X-ray scattering experiments were conducted using a SAXSLab Ganesha system at the South Carolina SAXS Collaborative. A Xenocs GeniX3D microfocus source was used with a Cu target to generate a monochromatic beam with 0.154 nm wavelength. The instrument was calibrated using National Institute of Standards and Technology (NIST) reference material, 640c silicon powder with the peak position at 2θ = 28.44° where 2θ is the total scattering angle. A Pilatus 300 K detector (Dectris) was used to collect the two-dimensional (2D) scattering patterns with the incident beam normal to the planar sample surface. 2D images were azimuthally integrated into one-dimensional (1D) data of intensity (I) versus q (momentum transfer). All data were acquired after one hour of measurement with an X-ray flux of ∼4.1 M photons per s incident upon the sample. SAXS data were fit using custom MATLAB software.

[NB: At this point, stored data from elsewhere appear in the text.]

Calculated properties

With DFT-r2SCAN, we obtain for the point defect Be_i in orthorhombic ordered Hf0.5Ti1.5N in Amm2 an E_b of one added Be atom of -1.87 eV, a ΔV_rel(Be_i) of 6.2 Å³ and a net cell magnetic moment change ΔM for one added Be atom of 0.00 μ_B.
Calculations on a tetragonal Fe3Ni12Ge(001) slab in P4/mmm with RPBE yield a RPBE adsorption energy of O of 0.00 eV.
With DFT-r2SCAN, we obtain for tetragonal ZrTaCu in P4/nmm a total magnetic moment per atom of 0.00 μB/atom.
Calculations on BaSn3O4 in P-62c (gap: G0W0, wavelength: 589, thickness: 500) with r²SCAN+rVV10 yield a calculated Kane energy at the minimum direct band gap of 2.65 eV.
Calculations on orthorhombic CaPd2As in Pnma with DFT-r2SCAN yield a G of 32 GPa and a Young's modulus of 86 GPa.
Calculations on orthorhombic KZnScTe3 in Cmcm with DFT-HSE06 yield a calculated band gap E_g of 1.69 eV.
With DFT-r2SCAN, we obtain for antifluorite K2O in Fm-3m a G of 15 GPa and a Young's modulus of 39 GPa.
With DFT-PBEsol, we obtain for triclinic Fe7Al12 in P-1 a D_calc of 4.77 g/cm3, an E_compound − E_competing phases of 45 meV atom⁻¹ and a Fermi-level density of states of 0.61 per eV per atom.
With DFT-r2SCAN, we obtain for tetragonal Ca4ZnIn3 in P4/mmm a D_calc of 4.33 g/cm3, an E_compound − E_competing phases of 21 meV atom⁻¹, a cohesive energy per atom of 2.62 eV per atom and a Fermi-level density of states of 0.42 per eV per atom.
Calculations on tetragonal Mn16O3SF24 in I-42m with r²SCAN+U yield a G of 27 GPa and a Young's modulus of 75 GPa.
With r²SCAN+rVV10, we obtain for orthorhombic Dy4Ni3Ge in Pmm2 an incompressibility of 85 GPa.
With r²SCAN+U, we obtain for calcite-type VBO3 a site magnetic moment (max.) of 1.61 μ_B, a J_s of 0.52 T and a FM stabilisation energy against the most favourable competing order of 7 meV per magnetic atom. As measured, it has a saturation moment per atom of 0.362 μB (single crystal, static magnetisation).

Field emission scanning electron microscopy (FE-SEM)

After PLA etching, the samples were mounted on brass shims using carbon adhesive (Electron Microscopy Sciences) and imaged normal to the planar film surface. Samples were sputter coated with gold–palladium alloy using a Denton Desk II Sputter Coater with global rotation and tilt to avoid sample charging. Images were acquired using an acceleration voltage of 5 keV with an in-lens secondary electron detector. The working distance was fixed at 3.00 mm or less for the acquisition of the images.

Results and discussion

A prototypical PS-b-PLA with a lamellar (LAM) morphology was used for development of etch conditions applied towards mm-thick films. The polymer was synthesized using sequential polymerization reactions from an initiator with both alkyl halide and alcohol functionalities. ARGET-ATRP³⁹ was used to grow PS from the alkyl halide of the initiator. Subsequently, ROP^38,40 was used to grow PLA from the alcohol group of the initiator. The PS-b-PLA had a molar mass of 41.6 kg mol⁻¹ and contained 66 vol% of PLA with a molar mass dispersity (Đ) of 1.16 (Table 1).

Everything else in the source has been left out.